QUESTIONS:
A - Answer these short questions using the provided passage on the Mareva by Letter.
(i) In which journal, and in what month and year, was it originally published?
(ii) Decisions from the courts of which three countries, besides Canada, are said to show a similar recognition of a duty?
(iii) What is the knowledge of a customer's fraud provided by a comprehensive private party letter likely to create?
B - For each statement here, write yes if it agrees with the provided passage on the Mareva by Letter or no if it does not, and quote the exact words that decide it.
(i) The possibility that a bank owes a duty without actual knowledge of the fraud has been closed off.
(ii) The Mareva by Letter can be an effective way for victims of fraud to preserve assets.
(iii) The letter carries the same force of law as a judicial order.

PROVIDED PASSAGE:
###

Originally published in Business Law International - May 2011

Recent Canadian judicial decisions have established that a bank owes a duty of care to non-customers once it has actual knowledge of, or is wilfully blind to, the use of its services for fraudulent purposes. Depending on the circumstances, the possibility is still open that a bank may owe such a duty even where it does not have actual knowledge (or wilful blindness or recklessness) of the fraud. A similar recognition of a duty financial institutions have to third party victims when they are put on notice of fraud can be seen in decisions emanating from American, English and Swiss courts. The emergence of this duty increases the viability of the extrajudicial mechanism commonly referred to as a Mareva by Letter. By placing a bank on notice that its institution is being used to further fraudulent activities, and therefore opening the bank up to various public and private law duties to prevent any further misappropriation of funds, the Mareva by Letter can serve as an effective asset-preservation tool for victims of fraud. Even lacking the force of law inherent in a judicial order, the knowledge of its customer's fraud provided by a comprehensive private party letter is likely to create what amounts to a Mareva injunction – effectively compelling the financial institution to investigate and freeze the customer's account(s). As a result of its practicality, victims of fraud would be wise to add such a letter to the arsenal of weapons available to combat the potentially devastating effects of fraud. As well, banks should be aware of their potential liability and be prepared to respond to such letters appropriately.

###

MATERIAL SHOWN:

Si 6.939 9.715 9.714
Ge 8.331 -5.557 11.098
Ge 5.571 -2.764 11.115
Ge 2.787 0.02 11.115
Ge 8.314 -0.021 11.115
Ge -0.006 2.78 11.098
Ge 5.53 2.764 11.115
Ge -2.777 5.553 11.101
Ge 2.771 5.556 11.098
Ge 8.324 5.551 11.105
Ge -5.553 8.326 11.105
Ge -0.002 8.328 11.101
Ge 5.55 8.329 11.102
Ge 2.771 11.102 11.098
Ge 8.331 11.103 11.098
Si 6.94 -4.175 12.489
Si 4.19 -1.36 12.518
Si 1.376 1.389 12.489
Si 6.911 1.36 12.518
Si 9.701 4.15 12.487
Si -1.39 4.164 12.49
Si 4.161 4.175 12.49
Si -4.163 6.939 12.491
Si 1.387 6.941 12.491
Si 6.939 6.943 12.49
Ge 2.787 -2.764 13.899
Ge 8.314 -2.764 13.858
P 5.55 0 13.878
Ge 2.787 2.763 13.858
Ge 0.009 5.541 13.876
Ge -5.552 5.551 13.878
Ge 5.551 5.558 13.878
Ge -2.772 8.322 13.879
Si 6.911 -1.36 15.239
Si 4.19 1.36 15.238
Si 1.401 4.15 15.27
Si -4.165 4.164 15.267
Si -1.382 6.932 15.267
Ge 5.53 -2.764 16.642
Ge 2.787 -0.021 16.642
Ge 0 2.773 16.651
Ge -2.775 5.549 16.653
Si 1.401 1.392 18.028
Si 4.159 4.15 18.028
Ge 0.01 -0.002 19.419
Ge -2.775 2.775 19.428
Si -1.381 1.388 20.81

A periodic cell (Ge127PSi128, charge +1), relaxed in DD-r2SCAN (7.7% exact exchange):
256
Lattice="-11.077 11.077 11.077 11.077 -11.077 11.077 11.077 11.077 -11.077" pbc="T T T"
Si 9.692 9.693 -9.693
Ge 8.308 8.31 -8.307
Ge 8.308 13.844 -8.308
Si 9.692 6.925 -6.923
Si 6.924 9.694 -6.921
Si 6.923 15.227 -6.923
Ge 8.311 5.543 -5.534
Ge 13.847 5.54 -5.537
Ge 5.539 8.31 -5.538
Ge 11.078 8.309 -5.537
Ge 8.311 11.077 -5.534
Ge 5.537 13.844 -5.538
Si 9.694 4.156 -4.152
Si 6.922 6.925 -4.153
Si 12.462 6.924 -4.153
Si 4.153 9.693 -4.153
Si 6.923 12.461 -4.153
Si 4.153 15.229 -4.153
Si 15.23 4.16 -4.147
Si 9.698 9.692 -4.147
Ge 8.311 2.774 -2.764
Ge 13.847 2.771 -2.767
Ge 5.54 5.529 -2.779
Ge 11.078 5.54 -2.767
Ge 2.77 8.306 -2.771
Ge 8.309 8.309 -2.767
Ge 5.538 11.077 -2.769
Ge 2.767 13.845 -2.767
Ge 2.764 19.38 -2.764
Si 4.153 1.385 -1.38
Si 9.692 1.385 -1.383
Si 15.23 1.384 -1.385
Si 1.385 4.153 -1.386
Si 6.922 4.154 -1.383
Si 12.462 4.155 -1.384
Si 17.999 4.152 -1.385
Si 4.153 6.917 -1.391
Si 9.693 6.924 -1.384
Si 1.386 9.692 -1.385
Si 6.922 9.692 -1.385
Si 4.154 12.462 -1.385
Si 9.69 12.462 -1.385
Si 1.383 15.23 -1.384
Ge 2.768 -0.001 0.003
Ge 8.308 0.001 0.003
Ge 0.001 2.768 -0.001
Ge 5.539 2.77 0.003
Ge 11.078 2.771 0.001
Ge 16.616 2.767 0
Ge 2.77 5.537 -0.001
Ge 8.309 5.54 0.001
Ge 13.848 5.538 0.003
Ge 0.004 8.303 -0.004
Ge 5.538 8.303 -0.004
Ge 11.076 8.31 0.003
Ge 2.771 11.076 0
Ge 8.305 11.078 0
Ge -0.001 13.844 0.003
Ge 5.538 13.851 -0.004
Ge 2.767 16.614 0.001
Ge -0.002 19.383 0.001
Si 4.151 -1.387 1.386
Si 9.692 -1.385 1.386
Si 15.228 -1.383 1.383
Si 1.384 1.385 1.386
Si 6.924 1.387 1.386
Si 12.461 1.384 1.384
Si 18.001 1.383 1.383
Si 15.23 4.15 1.385
Si -1.385 4.152 1.385
Si 4.153 4.154 1.386
Si 9.698 4.16 1.384
Si 1.386 6.923 1.385
Si 6.922 6.923 1.384
Si 12.474 6.936 1.38
Si -1.374 9.691 1.384
Si 4.155 9.69 1.383
Si 9.688 9.692 1.384
Si 1.388 12.462 1.385
Si 6.921 12.464 1.383
Si 4.154 15.231 1.384
Si 1.378 17.994 1.384
Ge 13.845 -2.767 2.769
Ge -0.001 0 2.769
Ge 5.538 0 2.769
Ge 11.076 0 2.77
Ge 16.615 0 2.769
Ge 2.764 2.774 2.769
Ge 8.311 2.774 2.77
Ge 13.845 2.767 2.77
Ge -0.01 5.548 2.767
Ge 5.538 5.538 2.77
Ge 11.086 5.548 2.772
Ge 16.615 5.532 2.769
Ge 2.771 8.307 2.769
Ge 8.305 8.307 2.77
Ge 0.006 11.077 2.77
Ge 5.538 11.077 2.769
Ge 11.07 11.077 2.769
Ge -2.781 13.835 2.789
Ge 2.771 13.847 2.77
Ge 8.305 13.847 2.769
Ge -0.01 16.606 2.772
Ge 2.764 19.38 2.769
Si 4.153 -4.154 4.153
Si 15.23 -4.15 4.154
Si 1.384 -1.385 4.153
Si 6.924 -1.387 4.153
Si 12.461 -1.384 4.155
Si -1.385 1.384 4.155
Si 4.151 1.387 4.153
Si 9.692 1.385 4.153
Si 15.228 1.383 4.156
Si 1.377 4.16 4.155
Si 6.923 4.154 4.153
Si 12.461 4.152 4.154
Si -1.398 6.936 4.158
Si 4.154 6.923 4.155
Si 9.69 6.923 4.154
Si 15.229 6.912 4.155
Si 1.388 9.692 4.154
Si 6.921 9.69 4.156
Si 12.45 9.691 4.155
Si -1.374 12.463 4.155
Si 4.155 12.464 4.156
Si 9.688 12.462 4.154
Si -4.153 15.242 4.155
Si 1.386 15.231 4.154
Ge 5.539 -2.77 5.536
Ge 11.078 -2.771 5.538
Ge 2.768 0.001 5.536
Ge 8.308 -0.001 5.536
Ge 13.841 0 5.543
Ge -0.003 2.771 5.538
Ge 5.537 2.77 5.536
Ge 11.074 2.768 5.54
Ge -2.772 5.538 5.536
Ge 2.767 5.54 5.538
Ge 8.306 5.537 5.54
Ge 13.841 5.534 5.543
Ge -0.001 8.31 5.536
Ge 5.538 8.303 5.543
Ge 11.071 8.303 5.543
Ge -2.781 11.097 5.527
Ge 2.771 11.078 5.539
Ge 8.305 11.076 5.539
Ge -5.519 13.835 5.527
Ge 0.004 13.851 5.543
Ge 5.538 13.851 5.543
Si 9.693 -6.924 6.923
Si 6.922 -4.154 6.921
Si 12.462 -4.155 6.923
Si 4.153 -1.385 6.919
Si 9.692 -1.385 6.922
Si 1.384 1.385 6.921
Si 6.923 1.385 6.919
Si 12.454 1.385 6.93
Si -1.386 4.155 6.923
Si 4.153 4.154 6.921
Si 9.691 4.153 6.925
Si -4.15 6.936 6.911
Si 1.383 6.924 6.923
Si 6.923 6.917 6.93
Si 12.459 6.921 6.925
Si -6.925 9.691 6.935
Si -1.398 9.688 6.911
Si 4.154 9.692 6.924
Si 9.69 9.692 6.924
Si -4.153 12.463 6.935
Si 1.386 12.462 6.924
Si 6.922 12.462 6.924
Ge 5.54 -5.529 8.318
Ge 11.078 -5.54 8.306
Ge 2.771 -2.767 8.308
Ge 8.311 -2.774 8.303
Ge 0.009 0.002 8.318
Ge 5.538 0 8.302
Ge 11.067 -0.003 8.318
Ge -2.771 2.771 8.306
Ge 2.764 2.773 8.303
Ge 8.305 2.767 8.308
Ge -5.542 5.548 8.298
Ge -0.003 5.54 8.306
Ge 5.535 5.529 8.318
Ge 11.074 5.537 8.31
Ge -2.772 8.31 8.308
Ge 2.767 8.309 8.306
Ge 8.306 8.306 8.31
Ge -5.539 11.077 8.314
Ge -0.01 11.079 8.298
Ge 5.538 11.077 8.308
Ge -8.306 13.844 8.308
Si 9.694 -4.156 9.691
Si 4.149 -4.141 9.705
Si 1.397 -1.389 9.705
Si 6.924 -1.386 9.681
Si 4.152 1.386 9.681
Si 9.679 1.389 9.705
Si 6.927 4.141 9.705
Si -4.154 4.16 9.686
Si 1.382 4.156 9.691
Si -6.924 6.923 9.694
Si -1.386 6.924 9.691
Si 4.153 6.925 9.692
Si 9.691 6.922 9.693
Si -9.693 9.692 9.694
Si -4.154 9.692 9.697
Si 1.378 9.692 9.686
Si 6.923 9.693 9.692
Ge 8.311 -5.544 11.073
Ge 5.558 -2.758 11.089
Ge 2.78 0.02 11.089
Ge 8.296 -0.02 11.089
Ge -0.006 2.774 11.073
Ge 5.518 2.758 11.089
Ge -2.771 5.54 11.076
Ge 2.764 5.543 11.073
Ge 8.305 5.539 11.08
Ge -5.54 8.307 11.08
Ge -0.002 8.309 11.076
Ge 5.537 8.31 11.077
Ge 2.764 11.077 11.073
Ge 8.311 11.077 11.073
Si 6.924 -4.165 12.461
Si 4.178 -1.36 12.486
Si 1.373 1.386 12.461
Si 6.898 1.36 12.487
Si 9.679 4.141 12.458
Si -1.387 4.154 12.462
Si 4.152 4.165 12.461
Si -4.154 6.923 12.463
Si 1.384 6.925 12.462
Si 6.923 6.927 12.462
Ge 8.296 -2.758 13.827
P 5.538 0 13.846
Ge 2.78 2.758 13.827
Ge -5.539 5.538 13.846
Ge 0.009 5.529 13.844
Ge 5.538 5.545 13.847
Ge -2.766 8.303 13.846
Ge 2.78 -2.758 13.866
Si 6.898 -1.36 15.207
Si 4.178 1.36 15.206
Si 1.397 4.141 15.235
Si -4.155 4.154 15.232
Si -1.379 6.917 15.232
Ge 5.518 -2.758 16.604
Ge 2.78 -0.02 16.604
Ge -0.001 2.767 16.613
Ge -2.768 5.537 16.615
Ge 2.771 5.539 16.613
Si 1.397 1.389 17.988
Si 4.149 4.141 17.988
Ge 0.009 -0.003 19.375
Ge -2.768 2.768 19.383
Si -1.379 1.385 20.763

A periodic cell (Ge127PSi128, charge +1), relaxed in r2SCAN:
256
Lattice="-11.0935 11.0935 11.0935 11.0935 -11.0935 11.0935 11.0935 11.0935 -11.0935" pbc="T T T"
Si 9.706 9.708 -9.707
Ge 8.319 8.322 -8.319
Ge 8.319 13.864 -8.32
Si 9.706 6.935 -6.933
Si 15.252 6.933 -6.934
Si 6.934 9.708 -6.931
Si 12.478 9.706 -6.934
Si 6.933 15.249 -6.933
Ge 13.867 5.548 -5.545
Ge 8.323 5.552 -5.542
Ge 5.546 8.322 -5.546
Ge 11.094 8.321 -5.545
Ge 8.323 11.093 -5.542
Ge 5.545 13.865 -5.546
Si 9.708 4.162 -4.158
Si 15.252 4.166 -4.153
Si 6.932 6.935 -4.159
Si 12.48 6.934 -4.158
Si 4.158 9.708 -4.159
Si 9.712 9.706 -4.153
Si 6.933 12.479 -4.159
Si 4.159 15.252 -4.159
Ge 2.775 2.771 -2.773
Ge 8.323 2.778 -2.768
Ge 13.867 2.775 -2.771
Ge 5.548 5.537 -2.783
Ge 11.094 5.548 -2.771
Ge 2.773 8.319 -2.775
Ge 8.32 8.321 -2.771
Ge 5.546 11.093 -2.773
Ge 2.771 13.866 -2.771
Ge 2.768 19.409 -2.768
Si 4.158 1.387 -1.382
Si 9.706 1.387 -1.384
Si 15.252 1.386 -1.387
Si 1.386 4.159 -1.387
Si 6.932 4.16 -1.384
Si 12.48 4.161 -1.386
Si 18.026 4.158 -1.387
Si 4.158 6.927 -1.393
Si 9.707 6.934 -1.386
Si 1.387 9.707 -1.387
Si 6.931 9.706 -1.387
Si 4.16 12.481 -1.387
Si 9.704 12.48 -1.387
Si 1.384 15.253 -1.386
Ge 2.771 -0.001 0.003
Ge 8.319 0.001 0.003
Ge 0 2.772 -0.001
Ge 5.546 2.774 0.003
Ge 11.094 2.775 0.001
Ge 16.64 2.771 0
Ge 2.773 5.545 -0.001
Ge 8.32 5.548 0.001
Ge 13.868 5.546 0.003
Ge 0.004 8.316 -0.004
Ge 5.546 8.316 -0.004
Ge 11.092 8.322 0.003
Ge 2.774 11.093 0
Ge 8.317 11.094 0
Ge -0.001 13.864 0.003
Ge 5.545 13.871 -0.004
Ge 2.771 16.638 0.001
Ge -0.003 19.412 0.001
Si 4.157 -1.389 1.389
Si 9.706 -1.387 1.388
Si 15.25 -1.385 1.385
Si 1.385 1.387 1.388
Si 6.934 1.389 1.389
Si 12.479 1.386 1.387
Si 18.028 1.385 1.385
Si -1.388 4.158 1.387
Si 4.158 4.16 1.388
Si 9.712 4.166 1.387
Si 15.252 4.156 1.387
Si 1.387 6.933 1.387
Si 6.931 6.933 1.387
Si 12.492 6.946 1.383
Si -1.376 9.705 1.386
Si 4.16 9.705 1.385
Si 9.701 9.706 1.387
Si 1.39 12.48 1.387
Si 6.931 12.482 1.385
Si 4.16 15.254 1.387
Si 1.379 18.02 1.387
Ge 13.865 -2.771 2.773
Ge -0.001 0 2.774
Ge 5.545 0 2.774
Ge 11.092 0 2.774
Ge 16.639 0 2.774
Ge 2.768 2.778 2.774
Ge 8.323 2.778 2.774
Ge 13.865 2.771 2.775
Ge 5.546 5.547 2.774
Ge 16.639 5.54 2.774
Ge -0.011 5.556 2.771
Ge 11.102 5.556 2.776
Ge 2.774 8.319 2.773
Ge 8.317 8.319 2.775
Ge 0.005 11.093 2.774
Ge 5.545 11.093 2.774
Ge 11.086 11.093 2.774
Ge -2.786 13.855 2.794
Ge 2.774 13.867 2.775
Ge 8.317 13.867 2.773
Ge -0.011 16.631 2.776
Ge 2.768 19.409 2.774
Si 15.252 -4.156 4.161
Si 6.934 -1.389 4.159
Si 12.479 -1.386 4.161
Si -1.388 1.386 4.161
Si 4.157 1.389 4.159
Si 9.706 1.387 4.16
Si 15.25 1.385 4.163
Si 1.379 4.167 4.161
Si 6.933 4.16 4.16
Si 12.479 4.158 4.16
Si -1.401 6.946 4.165
Si 4.16 6.933 4.161
Si 9.704 6.933 4.16
Si 15.251 6.922 4.162
Si 1.39 9.706 4.161
Si 6.931 9.705 4.162
Si 12.467 9.705 4.162
Si -1.376 12.481 4.162
Si 4.16 12.482 4.162
Si 9.701 12.48 4.161
Si -4.16 15.265 4.162
Si 1.387 15.254 4.16
Ge 13.868 -5.547 5.545
Ge 5.546 -2.774 5.545
Ge 11.094 -2.775 5.546
Ge 2.771 0.001 5.545
Ge 8.319 -0.001 5.545
Ge -0.003 2.775 5.546
Ge 5.545 2.774 5.545
Ge 11.09 2.772 5.549
Ge -2.777 5.547 5.545
Ge 2.771 5.549 5.546
Ge 8.318 5.545 5.549
Ge -0.001 8.323 5.545
Ge -2.786 11.113 5.536
Ge 2.774 11.094 5.548
Ge 8.317 11.092 5.548
Ge -5.528 13.855 5.536
Ge 13.861 0 5.552
Ge 13.861 5.542 5.552
Ge 5.545 8.316 5.551
Ge 11.087 8.316 5.551
Ge 0.004 13.871 5.552
Ge 5.546 13.871 5.551
Si 9.707 -6.934 6.933
Si 6.932 -4.161 6.932
Si 12.479 -4.161 6.933
Si 4.158 -1.387 6.93
Si 9.706 -1.387 6.932
Si 1.385 1.387 6.932
Si 6.932 1.387 6.93
Si 12.472 1.387 6.94
Si -1.388 4.161 6.933
Si 4.159 4.161 6.932
Si 9.705 4.16 6.935
Si -4.157 6.946 6.921
Si 1.384 6.934 6.933
Si 6.933 6.927 6.94
Si 12.477 6.931 6.936
Si -6.936 9.705 6.945
Si -1.401 9.702 6.921
Si 4.16 9.706 6.934
Si 9.704 9.707 6.934
Si -4.16 12.481 6.945
Si 1.387 12.48 6.934
Si 6.931 12.48 6.934
Ge 5.548 -5.537 8.33
Ge 11.094 -5.549 8.319
Ge 2.775 -2.771 8.32
Ge 8.323 -2.778 8.316
Ge 0.008 0.003 8.33
Ge 5.545 0 8.314
Ge 11.083 -0.003 8.33
Ge -2.776 2.775 8.319
Ge 2.768 2.778 8.316
Ge 8.316 2.771 8.32
Ge -0.003 5.549 8.319
Ge 5.543 5.537 8.33
Ge 11.09 5.545 8.323
Ge -5.551 5.556 8.311
Ge -2.777 8.323 8.321
Ge 2.771 8.321 8.319
Ge 8.318 8.319 8.322
Ge -5.548 11.093 8.327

###

RESULTS IN ORDER:
A -
(i) Business Law International, May 2011
(ii) The United States (American courts), England and Switzerland
(iii) What amounts to a Mareva injunction

B -
(i) No: "the possibility is still open that a bank may owe such a duty even where it does not have actual knowledge (or wilful blindness or recklessness) of the fraud"
(ii) Yes: "the Mareva by Letter can serve as an effective asset-preservation tool for victims of fraud"
(iii) No: "Even lacking the force of law inherent in a judicial order"